Advantages of a Revocable Living Trust in DC
A revocable living trust is an inter vivos trust, in which the grantor reserves the right to revoke and amend the trust during the lifetime of the grantor or while the grantor maintains the necessary capacity to make those changes. After the death of the grantor or if the grantor loses capacity, the trust becomes irrevocable. Revocable living trusts are complex and the benefits and disadvantages of these trusts should be discussed with an experienced attorney before an individual chooses to create one.
Role of a Revocable Trust
A revocable living trust is just one tool used as part of an overall comprehensive estate plan. A trusts lawyer in DC should review the needs and the goals of a client on a case-to-case basis to determine if using a revocable living trust would be beneficial to that client as part of their plan. Some of those considerations may include the initial startup of the revocable living trust, whether transferring real estate into or out of the trust will trigger any other ramifications and whether the individual is to continue with using the administrative procedures necessary to properly administer the trust during their lifetime.

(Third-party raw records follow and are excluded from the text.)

Relaxed structures: P42/mnm ZnF2(110) on P63mc CdS(10-10)

4 cells of ZnF2(110) on 3 of CdS(10-10), with [1-10] along [0001]; the film is strained by +2.1% and −0.6% in the plane and +0.1% along its normal. The learned potential PET-MAD placed the film on the substrate, for up to three pairs of terminations. DFT then relaxed up to 6 Å on each side of the interface, with the rest of the substrate held and the rest of the film rigid, and the same atoms of each slab alone.

The interface (36 Cd, 96 F, 36 S and 48 Zn atoms), relaxed in r2SCAN+rVV10:
216
Lattice="0 6.7608 0 -12.4477 0 0 0 0 53.76" pbc="T T F"
S -10.373 4.019 6.895
S -6.224 4.019 6.895
S -2.075 4.019 6.895
Cd -10.37 6.305 7.647
Cd -6.221 6.305 7.647
Cd -2.071 6.305 7.647
Cd -8.298 3.365 8.135
Cd -4.149 3.365 8.135
Cd 0 3.365 8.135
S -12.446 0.775 8.284
S -8.297 0.775 8.284
S -4.147 0.775 8.284
S -8.298 4.176 10.601
S -4.149 4.176 10.601
S 0 4.176 10.601
Cd -8.298 6.713 10.703
Cd -4.149 6.713 10.703
Cd 0 6.713 10.703
S -10.373 0.842 11.827
S -6.224 0.842 11.827
S -2.075 0.842 11.827
Cd -10.373 3.383 11.827
Cd -6.224 3.383 11.827
Cd -2.075 3.383 11.827
Cd -10.373 0.003 14.223
Cd -6.224 0.003 14.223
Cd -2.075 0.003 14.223
S -10.373 4.223 14.223
S -6.224 4.223 14.223
S -2.075 4.223 14.223
S -8.299 0.842 15.42
S -4.149 0.842 15.42
S 0 0.842 15.42
Cd -8.299 3.383 15.42
Cd -4.149 3.383 15.42
Cd 0 3.383 15.42
Cd -8.299 0.003 17.816
Cd -4.149 0.003 17.816
Cd 0 0.003 17.816
S -8.299 4.223 17.816
S -4.149 4.223 17.816
S 0 4.223 17.816
S -10.373 0.842 19.014
S -6.224 0.842 19.014
S -2.075 0.842 19.014
Cd -10.373 3.383 19.014
Cd -6.224 3.383 19.014
Cd -2.075 3.383 19.014
Cd -10.373 0.003 21.409
Cd -6.224 0.003 21.409
Cd -2.075 0.003 21.409
S -10.373 4.223 21.409
S -6.224 4.223 21.409
S -2.075 4.223 21.409
Cd -8.299 3.319 22.497
Cd -4.146 3.326 22.521
Cd -0.004 3.31 22.522
S -8.298 0.796 22.65
S -4.152 0.797 22.665
S -0.001 0.782 22.738
S -8.27 4.207 24.848
S -12.425 4.243 24.874
S -4.096 4.211 24.874
Cd -8.288 6.731 25.084
Cd -4.144 6.74 25.11
Cd -0.016 0.011 25.246
Cd -10.357 3.219 25.845
Cd -6.183 3.168 25.753
Cd -2.004 3.277 26.007
S -10.282 0.793 26.415
S -6.236 0.761 26.351
S -2.164 0.815 26.472
F -6.353 4.221 27.736
F -0.222 4.111 27.829
F -9.601 4.202 27.752
F -3.129 4.185 27.8
Zn -9.542 0.794 28.817
Zn -6.356 0.782 28.777
F -7.971 2.123 28.821
Zn -3.184 0.805 28.876
F -4.74 2.125 28.853
F -7.98 6.248 28.875
F -4.724 6.251 28.905
Zn -7.954 4.187 28.969
Zn -4.785 4.193 28.988
F -11.107 2.139 29.052
Zn -11.09 4.21 29.07
F -11.138 6.253 29.074
Zn -0.158 0.838 29.158
F -1.658 2.149 29.162
Zn -1.685 4.222 29.176
F -1.635 6.255 29.181
F -9.469 4.192 30.308
F -6.377 4.183 30.276
F -3.308 4.194 30.355
F -0.121 4.194 30.411
F -9.474 0.817 30.921
F -6.372 0.817 30.867
F -3.276 0.822 30.964
F -0.135 0.833 31.107
Zn -7.915 0.815 32.225
Zn -4.835 0.816 32.243
Zn -10.997 0.818 32.317
Zn -1.734 0.819 32.319
F -11.015 2.864 32.33
F -7.919 2.854 32.291
F -4.834 2.856 32.307
F -1.717 2.869 32.324
Zn -9.473 4.197 32.307
Zn -6.374 4.195 32.291
Zn -3.272 4.197 32.334
F -11.016 5.532 32.324
F -7.918 5.538 32.289
F -4.835 5.537 32.305
F -1.716 5.529 32.317
Zn -0.141 4.197 32.363
F -9.482 0.816 33.603
F -6.37 0.816 33.603
F -3.258 0.816 33.603
F -0.146 0.816 33.603
F -9.482 4.196 34.309
F -6.37 4.196 34.309
F -3.258 4.196 34.309
F -0.146 4.196 34.309
Zn -9.482 0.816 35.613
Zn -6.37 0.816 35.613
Zn -3.258 0.816 35.613
Zn -0.146 0.816 35.613
F -11.038 2.15 35.613
F -7.926 2.15 35.613
F -4.814 2.15 35.613
F -1.702 2.15 35.613
Zn -11.038 4.197 35.614
Zn -7.926 4.197 35.614
Zn -4.814 4.197 35.614
Zn -1.702 4.197 35.614
F -11.038 6.244 35.614
F -7.926 6.244 35.614
F -4.814 6.244 35.614
F -1.702 6.244 35.614
F -9.482 4.197 36.918
F -6.37 4.197 36.918
F -3.258 4.197 36.918
F -0.146 4.197 36.918
F -9.482 0.816 37.624
F -6.37 0.816 37.624
F -3.258 0.816 37.624
F -0.146 0.816 37.624
Zn -11.038 0.816 38.929
Zn -7.926 0.816 38.929
Zn -4.814 0.816 38.929
Zn -1.702 0.816 38.929
F -11.038 2.864 38.929
F -7.926 2.864 38.929
F -4.814 2.864 38.929
F -1.702 2.864 38.929
Zn -9.482 4.197 38.929
Zn -6.37 4.197 38.929
Zn -3.258 4.197 38.929
Zn -0.146 4.197 38.929
F -11.038 5.53 38.929
F -7.926 5.53 38.929
F -4.814 5.53 38.929
F -1.702 5.53 38.929
F -9.482 0.816 40.234
F -6.37 0.816 40.234
F -3.258 0.816 40.234
F -0.146 0.816 40.234
F -9.482 4.196 40.94
F -6.37 4.196 40.94
F -3.258 4.196 40.94
F -0.146 4.196 40.94
F -11.043 2.155 42.238
F -7.931 2.155 42.238
F -4.819 2.155 42.238
F -1.707 2.155 42.238
Zn -11.038 4.196 42.205
Zn -7.926 4.196 42.205
Zn -4.814 4.196 42.205
Zn -1.702 4.196 42.205
F -11.042 6.239 42.239
F -7.93 6.239 42.239
F -4.819 6.239 42.239
F -1.707 6.239 42.239
Zn -9.486 0.816 42.28
Zn -6.374 0.816 42.28
Zn -3.262 0.816 42.28
Zn -0.15 0.816 42.28
F -9.481 4.193 43.515
F -6.37 4.193 43.515
F -3.258 4.193 43.515
F -0.146 4.193 43.515
F -9.48 0.823 44.278
F -6.368 0.823 44.278
F -3.256 0.823 44.278
F -0.144 0.823 44.278
Zn -9.48 4.201 45.484
Zn -6.368 4.201 45.484
Zn -3.256 4.201 45.484
Zn -0.144 4.201 45.484
Zn -11.034 0.819 45.705
Zn -7.922 0.819 45.705
Zn -4.81 0.819 45.705
Zn -1.698 0.819 45.705
F -11.036 2.955 45.692
F -7.924 2.955 45.692
F -4.812 2.955 45.692
F -1.7 2.955 45.692
F -11.038 5.447 45.686
F -7.926 5.447 45.686
F -4.814 5.447 45.686
F -1.702 5.447 45.686
F -9.477 0.817 46.844
F -6.365 0.817 46.844
F -3.253 0.817 46.844
F -0.141 0.817 46.844

The strained slab of P42/mnm ZnF2(110) alone (96 F and 48 Zn atoms), relaxed in r2SCAN+rVV10:
144
Lattice="0 6.7608 0 -12.4477 0 0 0 0 33.6" pbc="T T F"
F -9.477 4.192 7.238
F -6.365 4.192 7.238
F -3.253 4.192 7.238
F -0.141 4.192 7.238
F -11.033 2.06 8.39
F -7.921 2.06 8.39
F -4.809 2.06 8.39
F -1.698 2.06 8.39
Zn -11.033 4.194 8.371
Zn -7.921 4.194 8.371
Zn -4.809 4.194 8.371
Zn -1.697 4.194 8.371
F -11.033 6.328 8.386
F -7.921 6.328 8.386
F -4.809 6.328 8.386
F -1.698 6.328 8.386
Zn -9.477 0.813 8.594
Zn -6.365 0.813 8.594
Zn -3.253 0.813 8.594
Zn -0.141 0.813 8.594
F -9.478 4.195 9.798
F -6.366 4.195 9.798
F -3.254 4.195 9.798
F -0.142 4.195 9.798
F -9.479 0.81 10.554
F -6.367 0.81 10.554
F -3.255 0.81 10.554
F -0.143 0.81 10.554
F -11.034 2.85 11.829
F -7.922 2.85 11.829
F -4.811 2.85 11.829
F -1.699 2.85 11.829
Zn -9.479 4.191 11.793
Zn -6.367 4.191 11.793
Zn -3.255 4.191 11.793
Zn -0.143 4.191 11.793
F -11.034 5.532 11.831
F -7.922 5.532 11.831
F -4.811 5.532 11.831
F -1.699 5.532 11.832
Zn -11.035 0.811 11.868
Zn -7.923 0.811 11.868
Zn -4.811 0.811 11.868
Zn -1.699 0.811 11.868
F -9.479 0.811 13.13
F -6.367 0.811 13.13
F -3.255 0.811 13.13
F -0.143 0.811 13.13
F -9.479 4.191 13.836
F -6.367 4.191 13.836
F -3.255 4.191 13.836
F -0.143 4.191 13.836
Zn -9.479 0.811 15.141
Zn -6.367 0.811 15.141
Zn -3.255 0.811 15.141
Zn -0.143 0.811 15.141
F -11.035 2.144 15.141
F -7.923 2.144 15.141
F -4.811 2.144 15.141
F -1.699 2.144 15.141
Zn -11.035 4.191 15.141
Zn -7.923 4.191 15.141
Zn -4.811 4.191 15.141
Zn -1.699 4.191 15.141
F -11.035 6.238 15.141
F -7.923 6.238 15.141
F -4.811 6.238 15.141
F -1.699 6.238 15.141
F -9.479 4.191 16.446
F -6.367 4.191 16.446
F -3.255 4.191 16.446
F -0.143 4.191 16.446
F -9.479 0.81 17.152
F -6.367 0.81 17.152
F -3.255 0.81 17.152
F -0.143 0.81 17.152
Zn -11.035 0.811 18.457
Zn -7.923 0.811 18.457
Zn -4.811 0.811 18.457
Zn -1.699 0.811 18.457
F -11.035 2.858 18.457
F -7.923 2.858 18.457
F -4.811 2.858 18.457
F -1.699 2.858 18.457
Zn -9.479 4.191 18.457
Zn -6.367 4.191 18.457
Zn -3.255 4.191 18.457
Zn -0.143 4.191 18.457
F -11.035 5.524 18.457
F -7.923 5.524 18.457
F -4.811 5.524 18.457
F -1.699 5.524 18.457
F -9.479 0.811 19.762
F -6.367 0.811 19.762
F -3.255 0.811 19.762
F -0.143 0.811 19.762
F -9.479 4.191 20.468
F -6.367 4.191 20.468
F -3.255 4.191 20.468
F -0.143 4.191 20.468
Zn -11.034 4.19 21.732
Zn -7.923 4.19 21.732
Zn -4.811 4.19 21.732
Zn -1.699 4.19 21.732
Zn -9.483 0.81 21.807
Zn -6.371 0.81 21.807
Zn -3.259 0.81 21.807
Zn -0.147 0.81 21.807
F -11.04 2.149 21.766
F -7.928 2.149 21.766
F -4.816 2.149 21.766
F -1.704 2.149 21.766
F -11.039 6.233 21.767
F -7.927 6.233 21.767
F -4.815 6.233 21.767
F -1.703 6.233 21.767
F -9.478 4.187 23.043
F -6.366 4.187 23.043
F -3.254 4.187 23.043
F -0.142 4.187 23.043
F -9.477 0.817 23.806
F -6.365 0.817 23.806
F -3.253 0.817 23.806
F -0.141 0.817 23.806
Zn -9.477 4.195 25.011
Zn -6.365 4.195 25.011
Zn -3.253 4.195 25.011
Zn -0.141 4.195 25.011
Zn -11.03 0.813 25.233
Zn -7.918 0.813 25.233
Zn -4.807 0.813 25.233
Zn -1.695 0.813 25.233
F -11.033 2.95 25.22
F -7.921 2.95 25.22
F -4.809 2.95 25.22
F -1.697 2.95 25.22
F -11.035 5.441 25.214
F -7.923 5.441 25.214
F -4.811 5.441 25.214
F -1.699 5.441 25.214
F -9.474 0.811 26.372
F -6.362 0.811 26.372
F -3.25 0.811 26.372
F -0.138 0.811 26.372

Relaxed structures: NbMoSe4

In NbMoSe4, one Se atom in 16 (next to 3 Nb) was replaced by As, Sb or Te. All runs used one cell of 24 atoms, in which the atoms and the lattice relaxed.

As substituting for Se (next to 3 Nb) in NbMoSe4 (P-6m2), 1 in 16, relaxed in PBE+D3(BJ) (VASP):
{"group": "P3m1", "cell": {"a": 6.686, "c": 12.558}, "sites": [["As", "1a", 0, 0, 0.6413], ["Mo", "1a", 0, 0, 0.0001], ["Mo", "3d", 0, 0.5, 0.9991], ["Nb", "1c", "2/3", "1/3", 0.5008], ["Nb", "3d", 0.1636, 0.3272, 0.5005], ["Se", "1a", 0, 0, 0.3621], ["Se", "1c", "2/3", "1/3", 0.1306], ["Se", "1c", "2/3", "1/3", 0.8678], ["Se", "3d", 0, 0.5, 0.6363], ["Se", "3d", 0.001, 0.5005, 0.3645], ["Se", "3d", 0.1657, 0.3315, 0.8678], ["Se", "3d", 0.167, 0.3341, 0.1308]]}

Sb substituting for Se (next to 3 Nb) in NbMoSe4 (P-6m2), 1 in 16, relaxed in PBE+D3(BJ) (VASP):
{"group": "P3m1", "cell": {"a": 6.621, "c": 12.948}, "sites": [["Mo", "1a", 0, 0, 0.003], ["Mo", "3d", 0.5006, 0.0011, 0.0036], ["Nb", "1c", "2/3", "1/3", 0.4965], ["Nb", "3d", 0.1629, 0.3258, 0.4906], ["Sb", "1a", 0, 0, 0.6639], ["Se", "1a", 0, 0, 0.356], ["Se", "1c", "2/3", "1/3", 0.1322], ["Se", "1c", "2/3", "1/3", 0.8738], ["Se", "3d", 0.002, 0.501, 0.3611], ["Se", "3d", 0.1666, 0.3331, 0.1317], ["Se", "3d", 0.1674, 0.3348, 0.875], ["Se", "3d", 0.5007, 0.0014, 0.6297]]}

Te substituting for Se (next to 3 Nb) in NbMoSe4 (P-6m2), 1 in 16, relaxed in PBE+D3(BJ) (VASP):
{"group": "P3m1", "cell": {"a": 6.709, "c": 12.764}, "sites": [["Mo", "1a", 0, 0, 0.0019], ["Mo", "3d", 0.5003, 0.0006, 0.0027], ["Nb", "1c", "2/3", "1/3", 0.4969], ["Nb", "3d", 0.1654, 0.3308, 0.495], ["Se", "1a", 0, 0, 0.3617], ["Se", "1c", "2/3", "1/3", 0.1318], ["Se", "1c", "2/3", "1/3", 0.8727], ["Se", "3d", 0.0001, 0.5, 0.6295], ["Se", "3d", 0.0002, 0.5001, 0.3626], ["Se", "3d", 0.1664, 0.3328, 0.1314], ["Se", "3d", 0.1675, 0.335, 0.8735], ["Te", "1a", 0, 0, 0.6511]]}

Relaxed structures: V6GaNi

In V6GaNi, a fraction x of the Ni atoms was replaced by Pd. Every composition used one cell of 16 atoms with 2 of these sites, and the atoms and the lattice relaxed.

V12Ga2NiPd (Fm-3), spin-polarized, relaxed in PBEsol (VASP):
{"group": "Fm-3", "cell": {"a": 9.403}, "sites": [["Ga", "8c", 0.25, 0.25, 0.25], ["Ni", "4a", 0, 0, 0], ["Pd", "4b", 0, 0, 0.5], ["V", "48h", 0, 0.2439, 0.1228]]}

V6GaPd (Pm-3), relaxed in r2SCAN (VASP):
{"group": "Pm-3", "cell": {"a": 4.772}, "sites": [["Ga", "1a", 0, 0, 0], ["Pd", "1b", 0.5, 0.5, 0.5], ["V", "6f", 0, 0.5, 0.2507]]}

V6GaPd (Pm-3), relaxed in PBEsol (VASP):
{"group": "Pm-3", "cell": {"a": 4.737}, "sites": [["Ga", "1a", 0, 0, 0], ["Pd", "1b", 0.5, 0.5, 0.5], ["V", "6f", 0, 0.5, 0.2512]]}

The common triggers for using a revocable living trust include owning real estate in multiple jurisdictions and also if an individual has privacy concerns.
Amending and Revoking
A revocable trust can often be amended in part and revoked in its entirety. The trust can be further funded with additional assets or assets can be removed from the trust during the grantor’s lifetime while they retain capacity.
Often the trust provides that the trust shall be administered for the benefit of the original grantor during his or her lifetime so that those assets can be used in whole or in part to benefit and support the grantor. During the grantor’s lifetime, the trust continues to use his or her personal social security number and all income on assets in the trust are taxed on the grantor’s personal income tax returns.
After the death of the grantor, the revocable living trust is assigned a new tax identification number and any income would be taxed on a separate fiduciary income tax return. The assets that have been pre-funded into a revocable living trust are considered in the grantor’s control on the date of his or her death, meaning that all of the assets of the revocable living trust would be includable on the estate tax return either for DC or federal estate tax return, if necessary.
The assets that have been pre-funded into the revocable living trust, however, do avoid probate and therefore the use of a revocable living trust is frequently used when individuals own real estate or parcels of real estate in multiple states or multiple jurisdictions.
Revocable living trusts are often misunderstood and there is often a lot of misinformation that has been circulated about them, making them more popular than may be necessary, especially in the District of Columbia.
Advantages for Property Management
A revocable living trust can provide a mechanism for managing all of someone’s assets under one plan. Any assets that have been pre-funded into a trust can be managed by a trustee. In some cases, the initial trustee is the original grantor. In other cases, it is another individual who has the power to manage the property pursuant to the terms of the trust documents.
In addition to property management, a revocable living trust may be beneficial to avoid probate in multiple states or jurisdictions. For example, if an individual owns real estate in multiple jurisdictions, transferring the real estate holdings into a revocable living trust may avoid the necessity of initiating a probate procedure in each jurisdiction.
Another advantage to using a revocable living trust is that the assets that are pre-titled into the revocable living trust may prevent the necessity of a guardian being appointed for an individual if they have lost the requisite capacity to make their own decisions.
Transferring Property Into the Trust
Property that is transferred into the trust can be controlled by the trustee. Transferring property into a trust may allow a third party to manage a grantor’s assets on their behalf. To allow the trust provisions to govern an asset, the asset must be retitled into the trust. Not all types of assets are good candidates for funding a trust. It is prudent to speak with an attorney to assist with deciding which assets should be used to fund a trust.